Speedrunning video games, the competitive field of playing through digital games as quickly as possible, has in recent years been elevated into something between a virtuosic form of fingers-and-thumbs athletics and a highly technical science. The best speedruns reduce epic games meant to take dozens of hours to single-digit minutes through a combination of exploiting glitch-enabled shortcuts and inhuman skill.
A little too inhuman, in some cases. Speedrunning, it turns out, is plagued with fake records set by cheaters who splice together video clips to falsify evidence or use rule-breaking software to gain unfair advantages.
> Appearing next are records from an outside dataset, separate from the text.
DFT results

DFT (PBEsol) run on Pb3S4Sn (Pmma) finished: enthalpy of formation = -0.5 eV/atom
DFT (LDA) run on Ag3C6CdKN6 (P312) (remark: doubtful: it includes the strain energy of another functional's geometry) finished: enthalpy of formation = 0.3 eV/atom
DFT (PBEsol) run on Ba2N5Zr2 (P4/mmm) finished: enthalpy of formation = -0.9 eV/atom
DFT (r2SCAN) run on CGd2N2O2 (P-3m1) finished: enthalpy of formation = -2.4 eV/atom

First-principles data

With r²SCAN+D3(BJ), we obtain for Zr4O4Te3S (space group Cm) a V/N of 18.8 Å^3/atom.

With PET-OMAD-S+D3(BJ) (machine-learned potential), we obtain for Al2SiSe (space group I-42d) a bulk modulus B of 65 GPa.

With PBEsol, we obtain for Co substituting for V in α-Sr2VO4 (space group I4/mmm) (1 in 5) a DOS within ~0.4 eV of EF of 0.291 states/eV per atom, a DOS spin polarization near EF of 62.42 %, a total spin moment ms of the cell of 2.994 μ_B and a maximum atom-resolved spin moment of 0.574 μ_B.

Calculations on an atomically thin sheet of CaGe2As2 (space group R-3m) (layer count 3) with LDA (remark: doubtful) yield an electron work function of 4.06 eV.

Calculated properties

Na6SbBi (#187), under uniaxial strain of -0.5% in the [1-100] direction
functional: PBE
lattice constant a: 5.407 Å
lattice constant c: 9.652 Å
density: 3.173 g/cm³
mean distance to the nearest neighbour: 3.153 Å
shortest distance from Na to its first shell of neighbours: 3.122 Å
longest distance from Na to its first shell of neighbours: 3.541 Å

CoAl (#166), FM state
functional: PBEsol
lattice constant a: 2.682 Å
lattice constant c: 11.51 Å
density: 5.970 g/cm³
mean distance to the nearest neighbour: 2.465 Å
experiment: Co0.4989Al0.4989 (alloy, B2, Pm-3m): density = 6000 kg/m³ (polycrystal)

La4ZnAs4O (#215)
functional: PBEsol
lattice constant a: 6.253 Å
density: 6.361 g/cm³
mean distance to the nearest neighbour: 2.419 Å
shortest distance from La to its first shell of neighbours: 2.384 Å
longest distance from La to its first shell of neighbours: 2.384 Å

Pt2NI (#115)
functional: PBEsol
lattice constant a: 3.346 Å
density: 12.05 g/cm³
mean distance to the nearest neighbour: 2.210 Å

ordered Ga0.6Al0.4Sb (#160)
functional: PBE
lattice constant a: 4.401 Å
lattice constant c: 53.84 Å
density: 4.810 g/cm³
mean distance to the nearest neighbour: 2.692 Å
shortest distance from Al to its first shell of neighbours: 2.694 Å
longest distance from Al to its first shell of neighbours: 2.702 Å

ordered Ge0.5Si4.5C (#6), under uniaxial strain of -1% in the [100] direction
functional: PBEsol
lattice constant a: 6.208 Å
lattice constant b: 3.568 Å
lattice constant c: 8.783 Å
density: 2.982 g/cm³
mean distance to the nearest neighbour: 2.084 Å
shortest distance from C to its first shell of neighbours: 1.912 Å

CoNiCu (#156), under uniaxial strain of -2.4% in the [11-20] direction
functional: PBE
lattice constant a: 2.508 Å
lattice constant c: 6.235 Å
density: 9.016 g/cm³
mean distance to the nearest neighbour: 2.443 Å
shortest distance from Co to its first shell of neighbours: 2.443 Å
longest distance from Co to its first shell of neighbours: 2.568 Å

PdNi3GeSi (#51)
functional: PBE
lattice constant a: 5.008 Å
lattice constant b: 3.697 Å
lattice constant c: 8.174 Å
density: 8.409 g/cm³
mean distance to the nearest neighbour: 2.392 Å
shortest distance from Pd to its first shell of neighbours: 2.433 Å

Calculated properties

crystal	space group	system	functional	remark	result
antiferroelectric potassium cyanide	-	(001) surface plane, 15.8 Å thick	N12-SX	-	computed band gap 6.38 eV
HgBa₂O₂Br₂	No. 12	-	DFT (PBEsol)	doubtful	harmonic mean of the directional hole effective masses 2.728 m₀
NaLiBe2P2	P-3m1	(11-20) surface, 9.1 Å film	HSEsol	-	E_vac − E_CBM 3.01 eV
HgZn3Se3Te	Pm	S substituting for Se (next to 1 Hg and 3 Zn), 16.7% S	HSE06 hybrid DFT	-	unit cell dimension a 7.220 angstrom; cell parameter along the b axis 4.165 angstrom; c-axis length 7.249 angstrom; average distance from the impurity site to the 4 nearest atoms 2.467 angstrom; change in average atomic volume -1.653 %
ilmenite nickel titanium trioxide	-	Ir_Ni defect, 1 in every 8 substituted	r2SCAN meta-GGA	-	unit cell dimension a 5.048 angstrom; c-axis length 13.76 angstrom; average distance from the impurity site to the 6 nearest atoms 2.062 angstrom; change in average atomic volume 0.984 %
BeRbCl₃	No. 36	-	r2SCAN meta-GGA	-	E_form -1.93 eV/atom
CuPdHf₂	No. 123	-	r2SCAN meta-GGA	-	cell volume per atom 17.4 Å³/atom
Ti₃PN	No. 63	(110) surface plane, 12.1 Å thick	DFT-LDA	-	work function 3.73 eV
Crystal & Space group & Case & Theory & Computed energy band gap [eV] & observed \\
\hline
Cu6Br2FI3 & No. 157 & - & HSE03 & 1.37 & - \\
ordered In0.5Al0.5N (11-20) surface & No. 156 & thickness t = 9.9 Å & PBEsol & 1.03 & In0.5Al0.5N (alloy, wurtzite, P63mc): optical gap 2.56 eV (film, sputtered on sapphire, degenerate n-type 10^20-10^21 cm-3, Burstein-Moss shifted) \\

Computed values

| Crystal | Space group | System | Theory | Remark | Result | measured |
|---|---|---|---|---|---|---|
| orthorhombic tridymite (silicon dioxide) | No. 20 | - | DFT (PBE) | - | volume 16 Å3/atom | volume 15.08 Å³/atom (diffraction) |
| ScB5N6 | Amm2 | - | PET-OMAD-S+D3(BJ) (machine-learned potential) | - | volume 9 Å3/atom | - |
| Ag (elemental silver) | No. 166 | (11-20) facet, d_slab = 4.3 Å | DFT (r2SCAN) | - | vacuum work function 4.3 eV | Ag (Fm-3m): work function 4.7 eV (mean of literature values) |
| Na2AgSn | No. 194 | (10-10) facet, d_slab = 4.2 Å | DFT (PBE) | doubtful | density of states N(E) averaged over approximately EF ± 0.2 eV 0.403 states/eV per atom | - |
| PtSn4 | No. 68 | (110) facet, d_slab = 8.3 Å | DFT (PBE) | - | density of states N(E) averaged over approximately EF ± 0.2 eV 0.471 states/eV per atom | - |
| CuPt-type In0.5Ga0.5As | - | - | TPSS | doubtful: it includes the strain energy of another functional's geometry | ΔEf -0.2 eV/atom | - |
| α-quartz germanium oxide | No. 152 | neutral missing germanium atom, 27-atom simulation cell, Ge-rich chemical potentials | DFT (PBEsol) | - | formation energy 12.0 eV | - |
| LaSi2TaO8 | No. 119 | (100) facet, d_slab = 3.4 Å | DFT (PBEsol) | - | E_surf 0.9 J/m^2 | - |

One speedrunner and hacker named Allan Cecil has made it his personal mission to catch them.
In a talk at the Defcon hacker conference in Las Vegas today, the details of which WIRED reviewed in advance, Cecil plans to present what he alleges is evidence that a speedrunning record for the 1996 PC game Diablo, which has stood for more than 15 years and holds a spot in the Guinness Book of World Records, was in fact the result of rule-breaking techniques that should disqualify it. If Cecil and the team of investigators who have worked with him over recent months succeed at tearing down that seemingly untouchable benchmark, it will be the third such high-profile speedrun that he’ll have helped to debunk, and the second in just the last year.
Cecil, who is better known in the gaming world by his handle dwangoAC, came into this strange role as a speedrun debunker from an equally niche hobby: He’s known as an expert practitioner of so-called “tool-assisted speedruns,” using emulator software to run a game in a controlled environment to find the limits of what that game’s speedrun can be—an area of speedrunning that some purists once considered, itself, to be a kind of cheating. Cecil maintains instead that those tool-assisted speedruns, in which players meticulously rewind, replay, hone, and perfect their runs frame by frame, can be its own valid form of competition, or even art.
Cecil says he arrived at his fixation with catching cheaters in part out of a determination to protect this lesser-known field of speedrunning from those who would surreptitiously use the same tools in deceptive ways, essentially turning tool-assisted speedruns into a kind of speedrun doping, rather than an honest avocation. “Making a tool-assisted speedrun is a transformative work of art that humans laboriously spend months on, or even years,” says Cecil. “But you definitely do not use tool-assisted speedrun techniques and then try to pretend that it was just human effort. And seeing people do that pisses me off.”
As a staff member at the tool-assisted speedrun website TASvideos.org and an organizer of many epic speedrunning feats—such as one that famously used coding glitches in the Zelda game Ocarina of Time to rewrite the game’s ending—Cecil has become a fixture of the speedrunning world. He’s also the creator of TASBot, a robot that connects to the controller ports of video game consoles to reproduce controller inputs, so that recorded speedruns can be replayed and verified on original gaming hardware, a spectacle that gamers love so much that livestreams featuring the robot have raised $1.5 million in donations to charitable causes, according to Cecil’s count.